Re: [Nautilus-list] remembering different properties in different directories?
- From: Havoc Pennington <hp redhat com>
- To: Maciej Stachowiak <mjs noisehavoc org>
- Cc: Ryan Muldoon <rpmuldoon students wisc edu>, "nautilus-list lists eazel com" <nautilus-list lists eazel com>
- Subject: Re: [Nautilus-list] remembering different properties in different directories?
- Date: 16 Oct 2001 17:03:12 -0400
Maciej Stachowiak <mjs noisehavoc org> writes:
> There's lots of reasons an application may want to change size or
> position in an application-controlled rather than
> window-manager-controlled way. The window manager can handle most
> user-directed size and position changes but it has no clue about the
> application-specific context.
Sadly, by my count the vast majority of apps that try to change
size/position are doing something that results in inconsistent UI and
broken window behavior.

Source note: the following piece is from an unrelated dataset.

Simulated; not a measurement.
{"formula": "Cs3Ge2Cl9", "space_group": "P3m1", "property": "relaxed structure and formation energy", "method": {"name": "r²SCAN+rVV10", "program": "dft"}, "notes": ["A learned potential took the relaxation's first steps, and DFT finished it. No distortion of lower symmetry was looked for, except any that an order of spins or orbitals brings, so the crystal may be unstable against one.", "The hull is built from a list of measured and predicted phases of these elements, in the same method. Most of those were relaxed by a learned potential and then loosely by DFT, which in a few left the potential's cell as it was.", "A label such as Cs1 counts that element's sites, in the structure's order.", "The formation energy is relative to bcc Cs, diamond Ge and Cl₂ molecules.", "Our list of phases has no other structure of this formula, so none was compared.", "The gap of a halide in r²SCAN+rVV10 is typically 25 to 35% too narrow, by our tests."], "structure": {"cell": {"a": 7.257, "c": 9.015}, "sites": [["Cs", "1a", 0, 0, 0], ["Cs", "1b", "1/3", "2/3", 0.3307], ["Cs", "1c", "2/3", "1/3", 0.6604], ["Ge", "1a", 0, 0, 0.4647], ["Ge", "1b", "1/3", "2/3", 0.8434], ["Cl", "3d", 0.1829, 0.8171, 0.6903], ["Cl", "3d", 0.4847, 0.5153, 0.9867], ["Cl", "3d", 0.8406, 0.1594, 0.3308]], "relaxed_in": "r²SCAN+rVV10", "before_relaxation": {"source": "a guess, made by putting other elements into another crystal's structure, and relaxing or resizing it with learned potentials", "space_group": "P3m1", "cell": {"a": 7.385, "c": 9.193}, "sites": [["Cs", "1a", 0, 0, 0], ["Cs", "1b", "1/3", "2/3", 0.3333], ["Cs", "1c", "2/3", "1/3", 0.6641], ["Ge", "1a", 0, 0, 0.463], ["Ge", "1b", "1/3", "2/3", 0.8459], ["Cl", "3d", 0.1855, 0.8145, 0.6947], ["Cl", "3d", 0.4824, 0.5176, 0.9863], ["Cl", "3d", 0.8428, 0.1572, 0.3327]]}}, "values": {"formation_energy_eV_per_atom": -1.696, "energy_above_hull_meV_per_atom": 0, "cohesive_energy_eV_per_atom": 3.29, "band_gap_eV": 1.75, "gap_is_direct": false, "least_direct_gap_eV": 1.91, "density_g_per_cm3": 3.49, "volume_Å3_per_atom": 29.37, "magnetic_order": "none", "dimensions_of_bonding": 3, "is_polar": true, "nearest_neighbours_Å": {"Ge–Cl": 2.3, "Cs–Cl": 3.59}, "neighbours": {"Cs1": "12 Cl (3 at 3.59, 3 at 3.62 and 6 at 3.64 Å) [CsCl₁₂ cuboctahedron]", "Cs2 and Cs3": "12 Cl at 3.63 to 3.75 Å [CsCl₁₂ cuboctahedron]", "Ge1": "6 Cl (3 at 2.34 and 3 at 3.07 Å) [GeCl₃ trigonal pyramid]", "Ge2": "6 Cl (3 at 2.30 and 3 at 2.34 Å) [GeCl₆ octahedron]", "Cl1": "2 Ge at 2.34 and 3.07 Å (175° apart) and 4 Cs (1 at 3.62, 2 at 3.64 and 1 at 3.75 Å)", "Cl2 and Cl3": "1 Ge at 2.30 to 2.34 Å and 4 Cs at 3.59 to 3.73 Å"}, "lowest_mixture_of_other_formulas": [{"formula": "Cs2GeCl6", "space_group": "Fm-3m", "share_of_atoms": 0.643, "formation_energy_eV_per_atom": -1.744, "structure_is_from": "the Materials Project"}, {"formula": "CsGeCl3", "space_group": "R3m", "share_of_atoms": 0.357, "formation_energy_eV_per_atom": -1.599, "structure_is_from": "the Materials Project"}], "energy_above_that_mixture_meV_per_atom": -3}, "notes_on_the_results": {"notes": ["Through its 6 Cl, each Ge shares corners with 3 Ge (Ge–Cl–Ge 175°). That count leaves out Cs.", "The relaxed crystal is itself among the listed phases, one built by analogy with a form of Cs₃Sb₂Cl₉.", "No moments survive from a start with parallel spins.", "The band gap is indirect, from H to A. The least direct gap lies at K."], "on_the_method": {"known_error": "On compounds with a large volume per atom in our tests, it missed measured formation enthalpies by 0.06 eV per atom and volumes by 1.7% on average. Its competing phases and elements may have used any of our builds. Put on one zero, their energies agreed within 0.13 meV per atom in nine of ten, but about one magnetic run in fifty ended in another state."}}, "run_times": {"relaxation_and_ground_state": ["The learned potential PET-MAD, first guess at the structure, which DFT may not use (14 atoms): 11 s on 4 vCPUs (AMD EPYC).", "r²SCAN+rVV10 single point, 2 runs (14 atoms): 11 s (18 k-points, spin-polarised) and 14 s (100 k-points) on 4 vCPUs (AMD EPYC).", "r²SCAN+rVV10 relaxation (14 atoms, 18 k-points, 7 steps): 32 s on 4 vCPUs (Intel Xeon).", "r²SCAN+rVV10 single point with band energies (14 atoms, 36 k-points, bands at 25 k-points): 12 s on 16 vCPUs (Intel Xeon).", "r²SCAN+rVV10 single point with band energies (14 atoms, 36 k-points, bands at 16 k-points): 10 s on 4 vCPUs (AMD EPYC).", "Together these used 8.4 vCPU-minutes."]}}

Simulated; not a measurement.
{"formula": "Ca3YIn2", "space_group": "Pmc2_1", "property": "Bader charges", "method": {"name": "r²SCAN, with Bader's analysis of the density", "program": "our DFT code", "known_error": "In our tests on over 100 crystals, our DFT code's and VASP's mean charges of an element differed by 0.01 e in the median, and by about 0.3 e at most, in perchlorates, where our DFT code's match a calculation with all the electrons."}, "notes": ["Sites are numbered by element in the order of the structure's list, and are given only where an element's atoms differ by 0.05 e or more.", "A Bader charge is not an oxidation state: in a salt it's usually smaller, and in an alloy it also counts how the atoms share the space.", "Our own script averages the atoms' charges, and gives any maximum of the density on a bond between two like atoms of a non-metal or metalloid to those atoms.", "Electrons between the atoms, as in an electride, count as an atom's unless the density has a maximum there."], "structure": {"cell": {"a": 5.274, "b": 9.789, "c": 7.181}, "sites": [["Ca", "2a", 0, 0.052, 0], ["Ca", "2a", 0, 0.3148, 0.3566], ["Ca", "2b", 0.5, 0.1802, 0.7082], ["Y", "2b", 0.5, 0.4522, 0.0608], ["In", "2a", 0, 0.367, 0.8085], ["In", "2b", 0.5, 0.1498, 0.2495]], "relaxed_in": "r²SCAN", "starting_structure": "a calculated one from the Alexandria database"}, "values": {"mean_charges_e": {"Ca": 1.25, "Y": 1.28, "In": -2.52}, "charges_of_unlike_sites_e": {"In1": -2.47, "In2": -2.57}, "mean_basin_volumes_Å3": {"Ca": 17.1, "Y": 23.1, "In": 55.5}}, "ground_state": {"method": "r²SCAN", "program": "our DFT code", "energy_above_hull_meV_per_atom": 23, "magnetic_order": "none"}, "run_times": {"this_property": ["Our DFT code, r²SCAN single point with Bader charges (12 atoms, 240 k-points): 25 s on 16 vCPUs (AMD EPYC)."]}}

Using Metacity which denies apps this ability,
I get much more predictable and consistent window behavior, it's very
nice. The UI is simply better.
Yes, 5% of apps may have a good excuse. So we need to provide
structured semantic escape hatches that allow those excuses through.
> Consider my thread recently about smoothly resizing windows when the
> contents change. There's no way the window manager can handle that
> because it knows nothing about the window context.
I think smoothly resizing may require window manager support in any
case, even for a WM that honors all app requests. It depends on
exactly what you want to do.
The basic issue is the following. To have sane positioning/resize
behavior, you have to implement rules and policies for how all the
competing factors (user's placement policy, semantic window type,
blah blah) come together to result in a nice UI. There are three ways
to do this:
- have the entire policy in the application (not possible without
scrapping much of the ICCCM and existing WM behavior, and giving
apps knowledge of other windows on the screen, and dispensing
with user ability to configure the policy globally)
- have the entire policy in the window manager
- carefully specify the exact policy, and have clear app
responsibilities, and clear WM responsibilities, in
clearly-defined situations (removes ability to change
the policy)
The current situation is that the policy is theoretically in the
window manager, but most WMs let apps override the WM policy; however,
apps do that at random and inconsistently, with no clear guidelines on
when or why. My argument would be that apps _can't_ know what to do,
because they don't have all the necessary information about user
config, other windows on the screen, etc. to make an informed choice.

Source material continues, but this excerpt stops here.